Salesforce chairman and co-CEO Marc Benioff has dedicated a lot of energy, and money, to the homeless crisis in his hometown of San Francisco. In 2018, he poured $2 million into the Proposition C ballot initiative campaign for a new business tax that promises to raise around a quarter billion dollars per year for housing and homeless assistance. (It passed, but has been tied up in the courts.)
Today, he and his wife, Lynne Benioff, have pledged $30 million to create a new program at the University of California San Francisco focused on studying causes of and possible solutions to homelessness across the country. (This comes on top of about $30 million donated to other housing projects, such as $6.1 million last November to lease a renovated hotel.)
It’s a common joke in public policy to say something like: What this urgent problem really needs is … another study. And at least some aspects of the homeless crisis in San Francisco and other U.S. cities are obvious. The rent is too damn high–due to an influx of well-off people bidding off constrained housing stock. Growing income inequality exacerbates the problem.
“We know for sure that the solution to this crisis is going to involve a massive investment in deeply affordable housing or subsidized housing. We don’t need to do research on that,” says Margot Kushel, director of UCSF’s Center for Vulnerable Populations, and now also director of its Benioff Homelessness and Housing Initiative.
But details of solutions are still foggy, she says. Rent subsidies can keep people from falling into homelessness in the first place, for instance; but it’s not obvious which people are most at risk and the best candidates for aid.
There’s also more need to understand subsets of homeless people, says Sam Lew, policy director at the nonprofit Coalition on Homelessness in San Francisco. (The Coalition is unaffiliated with the Benioff Initiative.
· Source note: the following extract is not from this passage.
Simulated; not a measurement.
{"formula": "SrBeF4", "space_group": "P2_1/c", "property": "effective masses", "method": {"name": "r²SCAN without spin–orbit coupling or phonons, as the bare bands' conductivity masses, averaged over each edge's carriers at 300 K", "program": "The DFT code and BoltzTraP2 26.3.1", "known_error": "We have no test on bands as narrow as its holes', whose masses depend strongly on the functional, and whose real carriers often hop as small polarons, while in our tests the electrons' masses of 12 semiconductors were 8% off HSE06's."}, "notes": ["A carrier's mass is the harmonic mean over directions.", "The distance to the next band is the least at one k-point, among the states within 0.1 eV of the edge.", "Values are capped at 50 mₑ. A heavier mass is only rough, and the interpolation's noise can make it far too light.", "The remaining notes are on the crystal's structure and ground state.", "The gap of a halide in r²SCAN is typically 25 to 35% too narrow, by our tests."], "structure": {"cell": {"a": 5.315, "b": 8.209, "c": 8.572, "beta": 127.76}, "sites": [["Sr", "4e", 0.0357, 0.1907, 0.3334], ["Be", "4e", 0.4318, 0.5475, 0.6835], ["F", "4e", 0.2064, 0.0889, 0.6794], ["F", "4e", 0.2395, 0.6811, 0.528], ["F", "4e", 0.3036, 0.5464, 0.8047], ["F", "4e", 0.4105, 0.1221, 0.1009]], "relaxed_in": "r²SCAN", "starting_structure": "a calculated one from the Materials Project"}, "values": {"electron_mass_mₑ": 0.55, "electron_masses_by_direction_mₑ": {"at 15° from a": 0.52, "along b": 0.56, "at 15° from the normal to the ab plane": 0.59}, "electron_density_of_states_mass_mₑ": 0.55, "effective_density_of_conduction_states_at_300_K_per_cm3": 1e+19, "conduction_bottom_at": "Γ", "distance_to_the_next_conduction_band_eV": 1.42, "hole_mass_mₑ": 10, "hole_masses_by_direction_mₑ": {"at 10° from a": 4.5, "at 10° from the normal to the ab plane": 19, "along b": "over 50"}, "hole_density_of_states_mass_mₑ": 15, "effective_density_of_valence_states_at_300_K_per_cm3": 1.4e+21, "valence_top_at": "Γ", "distance_to_the_next_valence_band_eV": 0.0}, "ground_state": {"method": "r²SCAN", "program": "dft", "energy_above_hull_meV_per_atom": 7, "magnetic_order": "none"}, "notes_on_the_results": {"notes": ["Holes, whose edge lies at Γ: 4.49 mₑ at 10° from a, 19.1 at 10° from the normal to the ab plane and 76 along b, with a harmonic mean of 10.4. Their density-of-states mass, with all bands and valleys, is 14.8 mₑ. At the edge's own wavevector, the next band lies 0.05 eV lower. Among the states within 0.1 eV of the edge, that vertical distance falls to zero.", "The remaining notes are on the crystal's structure and ground state.", "The crystal lies 7 meV per atom above another structure of this formula, one built by analogy with a form of SrBeH₄, in space group P2_1/c too but with its atoms arranged differently."]}, "run_times": {"this_property": ["r²SCAN single point with band energies, 5 runs (24 atoms, 36 k-points): from 9 s (bands at 62 k-points) to 33 s (bands at 320 k-points) on 16 vCPUs (AMD EPYC), summing to 1.7 min.", "BoltzTraP2, band interpolation and Boltzmann transport (24 atoms, 13 bands, 506 irreducible k-points): 7 s on 4 vCPUs (Intel Xeon).", "Together these used 27 vCPU-minutes."]}}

Lew learned of it the same day I did–yesterday.) “We have very little data on undocumented [immigrants] who are homeless or LGBTQ-identifying people who are homeless, or other marginalized populations,” says Lew. (There’s now a generational split, too, says Kushel, between homeless people in their 30s and 40s and a new elderly contingent.)
The coalition is preparing its own research project, together with San Francisco State University and UC Berkeley, to survey the shelter, mental health, and substance abuse treatment systems used by the homeless and those at risk of homelessness.
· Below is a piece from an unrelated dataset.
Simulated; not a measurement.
{"material": "amorphous HfAl₂O₅", "defect": "Ti in place of Hf", "method": "These results are calculated by density functional theory, in the hybrid HSE06 unless a key names another functional. The film is modelled by 6 periodic cells, with no surface, which were chosen from 8 for a low energy and a wide gap. First the learned potential PET-MAD-S 1.6 quenched them from the melt at about 70 K/ps, with springs to keep hot anions from pairing. r²SCAN then aged each by keeping whichever of over 100 local disturbances lowered it, and r²SCAN+rVV10 relaxed it to zero stress. Plain r²SCAN then relaxed its atoms once more. Each site is a random Hf atom of a cell. The film only relaxes about the defect, and isn't melted or annealed with it, so an impurity that was there during growth may be bonded otherwise. Our plane-wave PAW DFT code relaxed each charge at fixed volume and spin, first in r²SCAN (500 eV) from distorted starts and from the neighbouring charges' structures, and then in HSE06 (450 eV) from the best of those, at the k-point (¼, ¼, ¼), with Γ too for the band edges. Spin–orbit coupling and zero-point motion are left out. Charged cells have Kumagai and Oba's correction, and vertical levels that of Gake et al., both in our own code, with the film's dielectric constants from perturbation theory in r²SCAN, at Γ in one to three of its cells.", "known_error": "In our tests, mostly on vacancies, H and main-group guests in oxides and nitrides, a site's thermodynamic level in HSE06 moved by 0.05 eV in VASP at the same structures (root mean square), by 0.2 in a cell four times as large, and by 0.2 with 60% more starts, which moved a mean of six sites by 0.1. Most hardly moved, and a few by 1 eV or more. Those starts moved HSE06's vertical levels by 0.4 eV, and formation energies in both HSE06 and r²SCAN by 0.2, apart from two sites in Si₃N₄. Where we compared them, HSE06's gaps of such cells lay from about 1.5 eV under measured ones (SiO₂ and AlN) to about 1 over (Nb₂O₅), so whether a level near an edge is in a real film's gap isn't settled.", "check_against_measurements": "In HSE06, eleven vertical levels in amorphous oxides were 0.9 eV from measured absorption, photoemission and detrapping energies (root mean square), which misses our bar of 0.6, though an absorption also has the attraction that these leave out. The error in a change was 1.2 eV, against 2.1 for predicting none. HSE06's thermodynamic levels in two silicate glasses failed against redox potentials in melts: under 80% of pairs were in order, and changes were worse than predicting none. A melt compensates each charge and these cells don't, and the errors follow the defect's charge, by about 1 eV for each unit.", "definitions": "A level is the Fermi level at which two relaxed charges are equal in energy, whatever barrier lies between them. A vertical level keeps the atoms of its first charge, and has no attraction between electron and hole. Each method's edges are its own highest filled and lowest empty levels of the same cell with nothing added. They can be tail states, and they and the film's own traps can lie on the miscoordinated atoms that a fast quench leaves. U is the level at which a charge gains an electron less that at which it loses one. It is given only at sites where every carrier is on or beside the defect, and the spin on the Ti changes in both steps with no bond between anions made or broken, so its mean needn't be the difference of the mean levels. A carrier counts as spread if under about half of it lies in a sphere of 15 atoms' volume. So small a cell can't hold a shallow, hydrogen-like state. A state with no unpaired electron is spin-restricted. Each method has its own state of each charge, which is the lowest that it found, except that one with a spread carrier has to be 0.7 eV lower to count, and one with a carrier trapped elsewhere 0.5 eV. Charges that weren't tried can be lower, as the film itself can trap further carriers. A bond is any contact within 0.45 Å of the covalent radii's sum that no third atom bridges at over 80°. Formation energies have the Fermi level at the method's own valence edge, and exchange atoms with ω-Ti and hcp Hf. They leave out what the glass itself gained, where undoing the defect shows a gain. If the Ti held all the change, its formal valence would be the charge plus 4. An atom's spin or share is that in its Voronoi cell.", "charges_tried": ["+1", "0", "−1", "−2"], "site": "4 of 6", "place_angstrom": [10.25, 0.5, 3.95], "bonds_of_the_Hf_that_was_there_in_r2scan": "O at 2.03, O at 2.08, O at 2.13, O at 2.18, O at 2.19, O at 2.22, O at 2.27 Å", "the_host_cells_atoms_by_number_of_bonds_in_r2scan": {"Al": {"4": 11, "5": 14, "6": 3}, "Hf": {"5": 1, "6": 5, "7": 7, "8": 1}, "O": {"3": 56, "4": 14}}, "structure_before_relaxing_made_from_the_r2scan_host": {"lattice_angstrom": [[10.934, -0.14, -0.253], [-0.141, 10.723, 0.307], [-0.256, 0.307, 10.741]], "positions_angstrom": {"Al1": [0.9, 2.64, 5.91], "Al2": [6.84, 1.38, 4.79], "Al3": [3.0, 7.56, 7.32], "Al4": [10.13, 5.94, 3.9], "Al5": [8.46, 6.09, 8.1], "Al6": [3.9, 10.09, 0.85], "Al7": [1.89, 6.0, 2.63], "Al8": [7.35, 5.9, 5.12], "Al9": [3.39, 3.3, 1.44], "Al10": [8.33, 7.01, 1.86], "Al11": [2.04, 9.38, 3.43], "Al12": [5.08, 3.22, 9.23], "Al13": [4.95, 5.26, 10.71], "Al14": [5.94, 6.22, 2.27], "Al15": [8.97, 0.22, 1.01], "Al16": [9.82, 8.04, 5.86], "Al17": [10.55, 1.04, 7.69], "Al18": [1.89, 9.73, 9.58], "Al19": [10.2, 8.96, 8.16], "Al20": [4.28, 7.53, 0.59], "Al21": [4.8, 0.83, 2.6], "Al22": [3.01, 4.69, 5.43], "Al23": [5.06, 3.91, 3.64], "Al24": [5.84, 6.25, 7.98], "Al25": [6.7, 0.94, -0.03], "Al26": [0.56, 5.75, 6.93], "Al27": [4.24, 2.04, 6.36], "Al28": [8.37, 3.32, 3.87], "Hf29": [4.0, 7.22, 4.4], "Hf30": [5.2, 9.39, 6.72], "Hf31": [0.33, 3.38, 2.32], "Hf32": [2.12, 2.41, 9.11], "Hf33": [7.44, 0.82, 7.65], "Hf34": [1.56, 6.05, 10.22], "Hf35": [8.27, 3.82, 0.59], "Hf36": [10.69, 8.16, 0.79], "Hf37": [6.69, 8.68, 10.14], "Hf38": [0.94, 0.61, 0.81], "Hf39": [10.09, 3.58, 8.93], "Hf40": [7.44, 9.19, 4.22], "Hf41": [1.86, 10.45, 6.56], "O42": [3.47, 10.21, 2.67], "O43": [1.66, 6.58, 8.1], "O44": [9.22, 10.41, 8.23], "O45": [0.13, 1.85, 9.86], "O46": [1.21, 11.11, 8.51], "O47": [4.93, 4.64, 1.82], "O48": [6.63, 3.05, 3.89], "O49": [6.11, 0.31, 3.58], "O50": [8.25, 7.4, 5.01], "O51": [1.39, 4.44, 6.02], "O52": [7.1, 5.65, 6.84], "O53": [1.16, 10.37, 4.58], "O54": [1.91, 2.19, 1.54], "O55": [6.97, 10.4, 6.09], "O56": [7.01, 7.81, 2.64], "O57": [2.44, 1.8, 5.98], "O58": [3.19, 5.27, 3.77], "O59": [5.22, 0.73, 0.87], "O60": [6.11, 3.84, 10.69], "O61": [9.22, 3.45, 2.39], "O62": [10.06, 10.07, 0.39], "O63": [6.19, 1.78, 9.06], "O64": [8.75, 7.68, 0.3], "O65": [9.27, 7.61, 7.56], "O66": [0.29, 8.8, 9.83], "O67": [1.02, 6.71, 1.07], "O68": [3.43, 6.35, 10.47], "O69": [-0.01, 1.0, 6.14], "O70": [8.74, 4.92, 4.53], "O71": [2.76, 9.15, 8.17], "O72": [6.19, 1.91, 6.39], "O73": [0.29, 9.06, 6.97], "O74": [4.41, 7.23, 2.35], "O75": [7.53, 10.19, 0.2], "O76": [0.53, 2.8, 7.7], "O77": [6.3, 9.81, 8.47], "O78": [2.5, 0.6, 10.35], "O79": [4.18, 0.24, 6.24], "O80": [8.42, 4.79, 9.39], "O81": [3.49, 6.19, 6.14], "O82": [5.21, 9.02, 0.2], "O83": [3.61, 3.36, 10.44], "O84": [7.11, 7.07, 8.9], "O85": [5.04, 4.98, 8.83], "O86": [10.49, 1.15, 1.88], "O87": [10.36, 3.62, 0.23], "O88": [-0.1, 6.77, 5.61], "O89": [3.15, 8.67, 5.77], "O90": [0.32, 2.59, 4.22], "O91": [8.98, 2.14, 7.96], "O92": [8.61, 1.71, 4.59], "O93": [10.08, 5.15, 7.61], "O94": [7.62, 5.42, 1.79], "O95": [0.99, 9.52, 2.05], "O96": [8.11, 1.76, 0.65], "O97": [5.64, 8.34, 5.02], "O98": [4.2, 2.47, 2.83], "O99": [4.32, 3.54, 5.32], "O100": [2.15, 4.62, 1.44], "O101": [9.31, 9.54, 5.07], "O102": [4.77, 7.62, 7.74], "O103": [9.88, 7.18, 2.62], "O104": [5.92, 6.62, 0.36], "O105": [5.86, 5.68, 4.08], "O106": [2.15, 7.62, 3.52], "O107": [1.23, 4.25, 9.55], "O108": [3.85, 2.57, 8.04], "O109": [8.52, 10.3, 2.91], "O110": [0.46, 5.19, 3.32], "O111": [2.63, 8.92, 11.02], "Ti112": [10.25, 0.5, 3.95]}}, "gap_in_hse06_ev": 5.54, "gap_in_r2scan_ev": 4.41, "levels": [{"charges": "+1/0", "above_valence_edge_in_hse06_ev": 0.79, "below_conduction_edge_in_hse06_ev": 4.75, "above_valence_edge_in_r2scan_ev": 0.08, "notes_on_hse06": ["Here a carrier lies mainly on the film's atoms beyond the defect's first neighbours at charge +1, in a trap that the film has anyway or that the defect made."]}, {"charges": "0/−1", "above_valence_edge_in_hse06_ev": 3.74, "below_conduction_edge_in_hse06_ev": 1.79, "above_valence_edge_in_r2scan_ev": 3.28}, {"charges": "−1/−2", "above_valence_edge_in_hse06_ev": 4.96, "below_conduction_edge_in_hse06_ev": 0.58, "above_valence_edge_in_r2scan_ev": 4.09, "notes_on_hse06": ["Here a carrier lies mainly on the film's atoms beyond the defect's first neighbours at charge −2, in a trap that the film has anyway or that the defect made."]}], "vertical_levels": [{"from_charge": "0", "to_charge": "−1", "above_valence_edge_in_hse06_ev": 5.0, "below_conduction_edge_in_hse06_ev": 0.54}, {"from_charge": "−1", "to_charge": "0", "above_valence_edge_in_hse06_ev": 2.54, "below_conduction_edge_in_hse06_ev": 3.0}], "states_in_hse06": [{"charge": "+1", "unpaired_electrons": 1, "carriers": "some trapped elsewhere in the film", "lowest_of_the_charges_tried_at_fermi_levels": "below 0.79 eV", "formation_energy_in_r2scan_ev": 2.0, "correction_included_in_hse06_ev": -0.03, "bonds_of_the_added_Ti": "O at 1.82, O at 1.92, O at 2.00, O at 2.04, O at 2.11, O at 2.15 Å", "atoms_with_most_spin": [{"atom": "O109", "spin": 0.77, "from_the_added_atom_angstrom": 3.1, "bonds": "Al at 1.78, Hf at 2.07 Å"}, {"atom": "O101", "spin": 0.14, "from_the_added_atom_angstrom": 1.9, "bonds": "Al at 1.92, Ti at 1.92, Hf at 2.16 Å"}], "unpaired_electrons_tried_in_either_method": [1], "starts": {"HSE06": 3, "r²SCAN": 9}, "largest_force_ev_per_angstrom": 0.028, "relaxed_positions_of_atoms_that_moved_over_0.15_angstrom": {"O86": [10.43, 1.01, 2.02], "O92": [8.68, 1.62, 4.48], "O101": [9.37, 9.66, 4.7], "O109": [8.34, 9.89, 2.56], "Ti112": [10.42, 0.62, 4.14]}}, {"charge": "0", "unpaired_electrons": 0, "lowest_of_the_charges_tried_at_fermi_levels": "above 0.79 eV and below 3.74 eV", "formation_energy_in_r2scan_ev": 2.09, "bonds_of_the_added_Ti": "O at 1.86, O at 1.86, O at 2.01, O at 2.06, O at 2.12, O at 2.17 Å", "unpaired_electrons_tried_in_either_method": [0], "starts": {"HSE06": 1, "r²SCAN": 8}, "largest_force_ev_per_angstrom": 0.054, "relaxed_positions_of_atoms_that_moved_over_0.15_angstrom": {"O56": [6.97, 7.65, 2.71], "O75": [7.6, 10.32, -0.18], "O86": [10.44, 1.02, 2.05], "O101": [9.43, 9.65, 4.79], "O109": [8.09, 10.06, 2.55], "Ti112": [10.35, 0.58, 4.13]}}, {"charge": "−1", "unpaired_electrons": 1, "carriers": "on or beside the defect", "lowest_of_the_charges_tried_at_fermi_levels": "above 3.74 eV and below 4.96 eV", "formation_energy_in_r2scan_ev": 5.36, "correction_included_in_hse06_ev": 0.32, "bonds_of_the_added_Ti": "O at 1.94, O at 1.99, O at 2.11, O at 2.14, O at 2.25, O at 2.25 Å", "atoms_with_most_spin": [{"atom": "Ti112", "spin": 0.92}], "unpaired_electrons_tried_in_either_method": [1], "starts": {"HSE06": 1, "r²SCAN": 8}, "largest_force_ev_per_angstrom": 0.014, "relaxed_positions_of_atoms_that_moved_over_0.15_angstrom": {"O75": [7.59, 10.26, -0.03], "O101": [9.36, 9.59, 4.92], "O109": [8.26, 10.15, 2.68]}}, {"charge": "−2", "unpaired_electrons": 2, "carriers": "some trapped elsewhere in the film", "lowest_of_the_charges_tried_at_fermi_levels": "above 4.96 eV", "formation_energy_in_r2scan_ev": 9.45, "correction_included_in_hse06_ev": 0.83, "bonds_of_the_added_Ti": "O at 1.95, O at 1.99, O at 2.09, O at 2.15, O at 2.23, O at 2.25 Å", "atoms_with_most_spin": [{"atom": "Ti112", "spin": 0.92}, {"atom": "Hf34", "spin": 0.35, "from_the_added_atom_angstrom": 7.3, "bonds": "O at 1.96, O at 1.97, O at 2.05, O at 2.27, O at 2.28 Å"}, {"atom": "Hf36", "spin": 0.15, "from_the_added_atom_angstrom": 4.9, "bonds": "O at 2.03, O at 2.05, O at 2.07, O at 2.09, O at 2.10, O at 2.25 Å"}], "other_minima": [{"uncorrected_energy_over_this_in_hse06_ev": 0.74, "unpaired_electrons": 2, "carriers": "on or beside the defect"}], "unpaired_electrons_tried_in_either_method": [0, 2], "starts": {"HSE06": 2, "r²SCAN": 12}, "largest_force_ev_per_angstrom": 0.029, "relaxed_positions_of_atoms_that_moved_over_0.15_angstrom": {"O49": [6.01, 0.32, 3.7], "O66": [0.34, 8.98, 9.82], "O67": [1.23, 6.81, 1.21], "O75": [7.59, 10.3, -0.1], "O101": [9.39, 9.59, 4.87], "O109": [8.13, 10.19, 2.66], "Ti112": [10.35, 0.55, 4.05]}}]}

But Lew knows and values Kushel’s work, such as research showing that homeless people in their 50s have health problems like the general population in their 70s and 80s. Data like that bolster the case for better assistance programs and funding, says Lew.
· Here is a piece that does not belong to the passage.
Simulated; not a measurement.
{"property": "formation energy and charge levels of a defect in a 2D semiconductor or insulator", "host": "monolayer InSe (GaSe type)", "formula": "InSe", "defect": "Se on a site of In", "symbol": "Se_In", "series": ["Atoms on a site of In, in monolayer InSe, with what is put in changing", "Monolayers with Se on the site of a cation, with the host changing"], "method": "Plane-wave PAW DFT in our DFT code, on a free-standing monolayer that repeats only in its plane, with no symmetry and no vibrations. r²SCAN+rVV10 made 99 rough relaxations in a cell of 36 sites at one k-point, from different sites, remade bonds, random moves and net spins, and from the lowest neutral shapes among 120 relaxations in the learned potential PET-MAD and in another. r²SCAN+rVV10 relaxed the lowest few at each charge in the main cell of 144 sites at Γ, and HSE06, which has no dispersion here, relaxed the lowest few of those, and each charge's shape at the next. r²SCAN+rVV10 also tried HSE06's lowest. rev-vdW-DF2 relaxed only r²SCAN+rVV10's lowest, or failing that HSE06's. Each of these three functionals has its own lattice, which is held. Forces were brought under 0.025 eV/Å. The charges from −2 to +2 were tried. The screened hybrid is a single point on HSE06's structure. It is r²SCAN with a share of exact exchange that follows the sheet's calculated screening, from 14% at short range to 100% at long range. Spin–orbit coupling is only in the values that name it, which are single points with any moment along the normal. Each listed charge's lowest state in the main cell was tested by our DFT code's search for lower electronic states. A charged cell is corrected to a lone defect by our own form of the dielectric-slab correction (after Komsa and others, Phys. Rev. X 4, 031044), with r²SCAN+rVV10's static polarisabilities and the far atoms' potentials.", "lab_check_and_known_error": "This kind missed its lab check for levels, sites and ionisation energies, and passed it for the type of doping. The levels were measured by tunnelling in Mo and W dichalcogenides on substrates, while these sheets are free, and are themselves uncertain by 0.1 to 0.35 eV. With spin–orbit shifts added, HSE06's one-electron levels missed 21 measured depths by 0.30 eV on average (14% of the gap, against a mark of 10%), mostly by being shallower, and ordered 87% of clearly different pairs rightly. Its charge transition levels missed 12 by 0.29 eV (15%), the screened hybrid's by 0.27 (14%), and both ordered only 55% rightly. HSE06 had the measured type of doping in 24 of 26 cases, and the site, shape or spin in 10 of 14, some of them measured on thicker crystals, and two hosts' ionisation energies missed by 3% on average. Before doubtful measurements were set aside those were 25 of 29, 10 of 15 and, for three hosts, 6%. No formation energy was checked against a measurement. In r²SCAN+rVV10, and mostly in Mo and W dichalcogenides, a cell about twice as large moved formation energies and levels by 0.02 eV on average (under 1% of the mean energy or gap), though a shallow carrier's can move by 0.2. In that functional VASP repeated 49 formation energies to 0.02 eV on average (0.7% of their mean size), and 99 levels to under 0.01 eV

Making information more accessible is a goal for the Benioff Initiative, says Kushel. That can be a combination of conducting new research, evaluating other research, and presenting data in a user-friendly way for the public, journalists, politicians, and program managers. The goal, she says, is that, “when they act, they can act with confidence, and they can make sure they’re spending the money the best way possible.”
There are reasons for optimism already. “Of the [homeless] people who get engaged with permanent supportive housing, about 85% stay housed long term,” says Kushel. But that statistic raises new questions. How many people never make it into those support programs in the first place, and why? And of those who do get help, “How about the other 15%?” says Kushel “What do we need to do to get them to safety?”